Guy,
The reporting issue in amstatus (reporting negative value) is already
fix, check the svn tree.
I'm surprised that you complain about a small amstatus reporting issue
but not about the fact that your backup failed, you should have at least
posted the error from the email report.
I found the following in the amdump.1 file you sent me privately:
GLib-CRITICAL **: g_main_context_find_source_by_id: assertion `source_id
> 0' failed
It's the first time I see it, I think it is related to amanda exceeding
some glib capacity because your dump are really large.
Are you using a 32 bits amanda?
Can you try the attached patch?
Jean-Louis
On 10/01/2012 09:21 AM, Guy Sisalli wrote:
We're noticing peculiar behavior running Amanda 3.3.2 under FreeBSD 9.
Backups appear to work fine until dealing with a sizable DLE
consisting of a single zfs snapshot. We ran a backup without a holding
area and dumped directly to tape. Things went okay, and then the 10 TB
DLE backup suddenly went wrong at the 6-7 TB mark.
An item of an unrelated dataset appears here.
Simulation summary

[r2SCAN+rVV10] cubic NaCl(100) with an orthorhombic AgCuS(010) overlayer: W_sep = 0.24 J/m2, shortest interfacial contact distance = 2.80 Å, interfacial dipole = 0.12 eV
[r2SCAN+rVV10] Fd-3m Si(100) on P42/nmc HfO2(001): W_sep = 1.36 J/m2, shortest interfacial contact distance = 1.71 Å, interfacial dipole = 0.50 eV
[r2SCAN+rVV10] trigonal Sb₂Te(0001) with a cubic ScPt₃(111) overlayer: W_sep = 1.77 J/m2, shortest interfacial contact distance = 2.54 Å, CPD = 0.52 eV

At somewhere between 6 and 7 TB, while writing to tape 6, the readout
on amstatus displayed negative values (see below). At this point, the
10 TB DLE was still listed as being sent to tape, but no further
progress was being registered on that DLE.
Instead, amanda had moved on to dump a second DLE to tape. We only
have one tape drive, but amstatus was listing two DLEs as being sent
to tape, and only one was making progress.
After all the other DLEs had finished, work resumed on the 10 TB DLE,
but amanda claimed to be writing more than 100% of the DLE to tape.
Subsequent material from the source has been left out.